The secretary-general of the Russian bishops’ conference said new legal regulations will give state officials extra powers to intervene in church life and revive communist-era restrictions.

Amendments to Russia’s 1997 Law on Freedom of Conscience and Religious Associations, passed March 24 by the Duma, require foreign-trained clergy to obtain “recertification from a Russian religious organization.” Clergy already working in Russia are exempt from the “recertification” requirement.

The amendments, awaiting final approval by Russian Federal Assembly’s upper house, also require churches to submit membership lists annually to the Justice Ministry and prevent “local religious organizations” from breaking away from larger churches.

“The new provisions all come from Soviet times and bring us closer to the Soviet system,” said Jesuit Father Stephan Lipke.

“Certainly, these rules will ensure our clergy are prepared for conditions in Russia,” added the priest, who also directs Moscow’s St. Thomas Institute. “But they will also require more work, as we prepare the necessary adjustments.
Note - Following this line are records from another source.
Estimated by a model fitted to DFT

Within ML-HSE06, the 1NN complex of C at a site normally held by O with In on the Zr sublattice in monoclinic ZrO2 (remark: shallow levels aren't counted) is found to have a charge transition level (+1/0) below the conduction band minimum of 2 eV.
Re on C's site next to interstitial N in 4H-SiC (P63mc) was studied in surrogate HSE06, where its Fermi-level-dependent binding energy at mid-gap equals 1.83 eV.
A complex of substitutional molybdenum on the hafnium sublattice and the hafnium vacancy in ferroelectric orthorhombic HfO2 was studied in ML-HSE06, where its binding energy evaluated at the conduction band's bottom equals -1.85 eV.
Within ML-predicted HSE06, iodine substituting for oxygen paired with a Zn_Al substitution in α-Al2O3 (R-3c) is found to have a fixed-charge binding energy (q = +1) of 1.5 eV.
The nearest-neighbour pair of P at a site normally held by C and interstitial Co in diamond was studied in ML-HSE06 (remark: shallow levels aren't counted), where its thermodynamic 0/-1 level above the valence band equals 5.11 eV.
Within ML-estimated HSE06, one Cl atom in place of a host Si atom in the first coordination shell of the F_i defect in silicon (remark: shallow levels aren't counted) is found to have a +2/+1 level relative to the VBM of 0.81 eV.
K occupying one Ga site directly beside one Na atom in place of a host Ga atom in wurtzite GaN was studied in ML-estimated HSE06, where its fixed-charge binding energy (q = -4) equals -1.45 eV.
A single O interstitial directly beside an interstitial H atom in w-AlN was studied in ML-predicted HSE06, where its binding energy in the neutral charge state equals 2.04 eV.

At any stage, officials could say we’re not complying, giving the state additional means to introduce new repression.”

In a March 29 interview with Catholic News Service, Lipke said the new regulations would pose difficulties for religious orders like the Jesuits, whose only Russian novice awaits ordination after studying abroad. He said the Catholic seminary in St. Petersburg was recognized by the government and might offer its own recertification course.
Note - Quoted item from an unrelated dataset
Rough figures, taken from calculations and perturbed at random

Calculations on Mg substituting for Ga adjacent to the Ga monovacancy in wurtzite GaN with approximate HSE06 (remark: Mg_Ga–v_Ga(+2) can rearrange into a lower defect; the host may rearrange around Mg_Ga–v_Ga(+2); Mg_Ga–v_Ga can rearrange into a lower defect) yield a pair binding energy at total charge +2 of 1.83 eV.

Explaining the bill March 23, the Duma’s civil society commission chairman, Sergei Gavrilov, said foreign clergy coming to Russia would require “additional professional education” at a theology department approved by Russia’s Education Ministry, with sponsorship from a “centralized religious organization.” He added that the measure would apply only to clergy beginning work for the first time and would not affect clergy paying single visits for services or lectures.

An explanatory document said the aim was to prevent foreign-trained clergy from “disseminating religious extremist ideology.”
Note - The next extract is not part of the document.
Estimates for ideal, clean interfaces

Calculations on the interface between Pt(001) and Sc$_{2}$Si$_{2}$O$_{7}$(110) with surrogate r2SCAN+rVV10 (remark: this method failed a lab check: a work of adhesion's change between two substrates) yield a work of separation of 0.95 J/m².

Lipke said the amendments did not rule out online courses, making it possible that some clergy could complete recertification studies before arriving, while the exemption of clergy already working in Russia had eased fears that Russia’s Catholic bishops might have to “undergo reeducation.”

“However, whereas in other countries you can go to court to ensure religious freedom isn’t affected by such laws, this is difficult in Russia,” the bishops’ conference secretary-general added.